Thanks for the great feed back Hannah, I donno I rarely 'think' about taking photos. I explore if that makes sense. However, I am actively trying to take more photos with people in them.

Sanda-city and the north ward of Kobe-city 20 years ago was rather rural, in Japanese standards of course, during the bubble many people seeking larger houses and good schools fled into the hills, making some poor landowners into the newly rich and changing the landscape drastically. Since the bubble some of the less wise building ventures have turned into vacant lots, mostly in in the old parts of town it seems. Never-the-less it is an aspect of the Japanese landscape not to be ignored.

Hannah is GofeetGo said...

Are the vacant lots eventually recycled, commercially or something? Do you think gentrification occurs the way we can see it in the states (hell,even here in central Beijing, by corporate rich Chinese and Expats)? I imagine (not knowing anything about Japanese cities) that there is more of a homogenous economic class (not to mention ethnic)structure there, perhaps capital investment moves more slowly cross the landscape, less driven by real estate trends and flux between suburban and urban, like we see in the states (the downtown is hip now).
Are any of these assumptions valid?

sleepytako said...

---Are the vacant lots eventually recycled, commercially or something?

Donno, let’s find out... I’ve only really glanced around the old town part of Sanda (Sanda Honmachi 三田本町) These buildings look like their waiting for new tenants.

---Do you think gentrification occurs the way we can see it in the states (hell,even here in central Beijing, by corporate rich Chinese and Expats)?

No. Lot of it has to do with the laws governing land ownership. Many people own a house, but not the land its built on. Also, houses in Japan are often replaced on a 30-50 year cycle.

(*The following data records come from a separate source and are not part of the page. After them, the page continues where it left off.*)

Calculated properties

AgAsSe2 in No. 9 | r2SCAN | mean atomic volume 24 Å3/atom; vs measured: AgAsSe2 (R-3m): volume 22.54 Å³/atom (diffraction)
CsMg4P3 in No. 38 | HSEsol | E_f -0.7 eV atom⁻¹
GePtTi6 in No. 200 | r2SCAN (remark: the magnetic order is undecided) | magnetic moment 0.1 μB per atom
Zr2Rh in Fd-3m | r2SCAN | volumetric mass density 7.85 g cm⁻³ | decomposition energy ΔEd (compound minus competing phases) 21 meV per atom | atomization energy per atom 6.18 eV atom⁻¹ | total DOS at the Fermi energy 1.04 per eV per atom
As2LiLuZn in No. 156 | r2SCAN | E_f -1.0 eV atom⁻¹
ordered AtI0.5Cl0.5 in No. 6 | r²SCAN+rVV10 | computed minimum direct band gap 1.05 eV
IrSr in No. 62, spin polarisation off | r2SCAN | computed E_gap 0.0 eV
full-Heusler BiLi2Tl | r2SCAN | mean atomic volume 23 Å3/atom
BiO5PbV in No. 2 | r2SCAN | volumetric mass density 7.03 g cm⁻³ | decomposition energy ΔEd (compound minus competing phases) -10 meV per atom | atomization energy per atom 4.94 eV atom⁻¹
AsCsHfMnS2 in No. 63 | r²SCAN+rVV10 | largest atomic magnetic moment 3.68 Bohr magnetons | saturation magnetization 0.00 T | lowest energy among non-FM spin configurations, referenced to FM -184.4 meV per magnetic atom
CsCoO2 in I4122 | r²SCAN+U fit to orders, Monte Carlo | T_N from exchange constants fitted to spin-configuration energies 772 K; vs measured: CsCoO2 (Cmce): Néel temperature 423.7 K (by muon-spin relaxation)
Ag3BrTe in No. 146 | HSE06 | computed E_gap 1.7 eV
HfTi2Cr3Ge3 in Pnma | r2SCAN | computed E_gap 0.0 eV
B6Li4Ni9 in No. 21 | PBE | volumetric mass density 5.77 g cm⁻³ | atomization energy per atom 4.86 eV atom⁻¹ | total DOS at the Fermi energy 0.27 per eV per atom
Ni2Te2Y5 in No. 63 | PBE | magnetic moment 0.0 μB per atom
Cs4Pb9 in No. 155 | r2SCAN | magnetic moment 0.0 μB per atom
As3Gd4NaS2 in No. 166 | r²SCAN+rVV10 | volumetric mass density 6.35 g cm⁻³ | decomposition energy ΔEd (compound minus competing phases) 74 meV per atom | atomization energy per atom 5.19 eV atom⁻¹ | total DOS at the Fermi energy 0.05 per eV per atom
YbLuO3 in R3c | HSE06 | computed E_gap 5.0 eV
half-Heusler RhSbU | PBE | volumetric mass density 10.89 g cm⁻³ | decomposition energy ΔEd (compound minus competing phases) 10 meV per atom | atomization energy per atom 5.40 eV atom⁻¹ | total DOS at the Fermi energy 2.94 per eV per atom
Ac3AgS7Sn in No. 173 | HSE06 | E_f -1.6 eV atom⁻¹
CdCrF5Ga in No. 47 | r²SCAN+U | E_f -2.2 eV atom⁻¹
fluorite-type H2Nb in No. 225 | the RPA on formation and cohesion (on PBE's orbitals) | E_f (RPA) -0.21 eV atom⁻¹ | cohesive energy in the random-phase approximation 4.04 eV atom⁻¹; vs measured: cohesive energy 4.13 eV per atom
F4LiNi in No. 5 | r²SCAN+U | volumetric mass density 3.77 g cm⁻³ | decomposition energy ΔEd (compound minus competing phases) 28 meV per atom
As2BrHg2P in No. 15 | r²SCAN+rVV10 | volumetric mass density 7.52 g cm⁻³ | decomposition energy ΔEd (compound minus competing phases) -6 meV per atom | atomization energy per atom 2.32 eV atom⁻¹
Nd2SbO2 in I4/mmm | r2SCAN | volumetric mass density 6.72 g cm⁻³ | decomposition energy ΔEd (compound minus competing phases) -54 meV per atom | total DOS at the Fermi energy 0.14 per eV per atom
InPPd5 in No. 123 | r2SCAN | volumetric mass density 10.37 g cm⁻³ | decomposition energy ΔEd (compound minus competing phases) -69 meV per atom | atomization energy per atom 4.36 eV atom⁻¹ | total DOS at the Fermi energy 0.15 per eV per atom
Br6PbTi in No. 148 | r²SCAN+rVV10 | computed minimum direct band gap 1.49 eV
HfO6Zr2 in No. 137 | DD-r²SCANH with spin-orbit coupling | lowest direct band-to-band transition energy minus band gap in DD-r2SCANH 0.00 eV
BrGeN in No. 29 | r²SCAN+rVV10 | mean atomic volume 21 Å3/atom
VF3 in I4132 | r²SCAN+U | largest atomic magnetic moment 1.56 Bohr magnetons | saturation magnetization 0.30 T | lowest energy among non-FM spin configurations, referenced to FM 1 meV per magnetic atom
GaTe2Y in No. 166 | r²SCAN+D4 | computed E_gap 0.0 eV
Ca9Ge in No. 63 | PBE | computed E_gap 0.0 eV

Change is constant.

---I imagine (not knowing anything about Japanese cities) that there is more of a homogenous economic class (not to mention ethnic)structure there, perhaps capital investment moves more slowly cross the landscape, less driven by real estate trends and flux between suburban and urban, like we see in the states (the downtown is hip now).

One of the biggest falsehoods the Japanese tell themselves is that they are all generally middle class. Maybe a few rich, but definitely no poor (and where to immigrants--like me--fit into that picture). People move location less in Japan, I have a friends who grew up, went to college, got married, and will probably live out the rest of their lives with in a 30 km radius. The place I live in is odd because it is like urban overflow. Like they truly packed in as much as they could into Kobe, if you go to the tower you’ll understand, and people needed places to live... The temporary capital influx of the 80’s and mid-90’s allowed this to be built... Now its chilling as is. The old is hidden and the new is gloriously bedroom community bland. I need to explore more.

---Are any of these assumptions valid?

Don’t know for sure.

Hannah is GofeetGo said...

thanks David. you've got interesting incites, and I like hearing them!